* _Your task_
Every line in the entries that holds "PBEsol" should be identified and copied.

* _The input_
Relaxed structures: Fe3Ga

In Fe3Ga, one Fe atom in 24 (next to 4 Fe and 4 Ga) was replaced by Be or Ca. All runs used one cell of 32 atoms, in which the atoms and the lattice relaxed.

Be substituting for Fe (next to 4 Fe and 4 Ga) in Fe3Ga (Fm-3m), 1 in 24, spin-polarized, relaxed in PBEsol:
{"group": "F-43m", "cell": {"a": 11.309}, "sites": [["Be", "4a", 0, 0, 0], ["Fe", "4b", 0, 0, 0.5], ["Fe", "4c", 0.25, 0.25, 0.25], ["Fe", "4d", 0.25, 0.25, 0.75], ["Fe", "16e", 0.1249, 0.1249, 0.1249], ["Fe", "16e", 0.1249, 0.1249, 0.6249], ["Fe", "24f", 0, 0, 0.2496], ["Fe", "24g", 0.0013, 0.25, 0.75], ["Ga", "16e", 0.1241, 0.1241, 0.8759], ["Ga", "16e", 0.1245, 0.1245, 0.3755]]}

Be substituting for Fe (next to 4 Fe and 4 Ga) in Fe3Ga (Fm-3m), 1 in 24, spin-polarized, relaxed in r2SCAN (doubtful):
{"group": "F-43m", "cell": {"a": 11.552}, "sites": [["Be", "4a", 0, 0, 0], ["Fe", "4b", 0, 0, 0.5], ["Fe", "4c", 0.25, 0.25, 0.25], ["Fe", "4d", 0.25, 0.25, 0.75], ["Fe", "16e", 0.1246, 0.1246, 0.6246], ["Fe", "16e", 0.1249, 0.1249, 0.1249], ["Fe", "24f", 0, 0, 0.2507], ["Fe", "24g", 0.0018, 0.25, 0.75], ["Ga", "16e", 0.1218, 0.1218, 0.8782], ["Ga", "16e", 0.1253, 0.1253, 0.3747]]}

Ca substituting for Fe (next to 4 Fe and 4 Ga) in Fe3Ga (Fm-3m), 1 in 24, spin-polarized, relaxed in PBEsol:
{"group": "F-43m", "cell": {"a": 11.483}, "sites": [["Ca", "4a", 0, 0, 0], ["Fe", "4b", 0, 0, 0.5], ["Fe", "4c", 0.25, 0.25, 0.25], ["Fe", "4d", 0.25, 0.25, 0.75], ["Fe", "16e", 0.1248, 0.1248, 0.6248], ["Fe", "16e", 0.1317, 0.1317, 0.1317], ["Fe", "24f", 0, 0, 0.2536], ["Fe", "24g", 0, 0.25, 0.75], ["Ga", "16e", 0.1246, 0.1246, 0.3754], ["Ga", "16e", 0.1326, 0.1326, 0.8674]]}

Ca substituting for Fe (next to 4 Fe and 4 Ga) in Fe3Ga (Fm-3m), 1 in 24, spin-polarized, relaxed in r2SCAN (doubtful):
{"group": "F-43m", "cell": {"a": 11.754}, "sites": [["Ca", "4a", 0, 0, 0], ["Fe", "4b", 0, 0, 0.5], ["Fe", "4c", 0.25, 0.25, 0.25], ["Fe", "4d", 0.25, 0.25, 0.75], ["Fe", "16e", 0.1264, 0.1264, 0.6264], ["Fe", "16e", 0.1327, 0.1327, 0.1327], ["Fe", "24f", 0, 0, 0.2539], ["Fe", "24g", 0.0011, 0.25, 0.25], ["Ga", "16e", 0.1249, 0.1249, 0.3751], ["Ga", "16e", 0.1332, 0.1332, 0.8668]]}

* _Written response_
Be substituting for Fe (next to 4 Fe and 4 Ga) in Fe3Ga (Fm-3m), 1 in 24, spin-polarized, relaxed in PBEsol:
Ca substituting for Fe (next to 4 Fe and 4 Ga) in Fe3Ga (Fm-3m), 1 in 24, spin-polarized, relaxed in PBEsol:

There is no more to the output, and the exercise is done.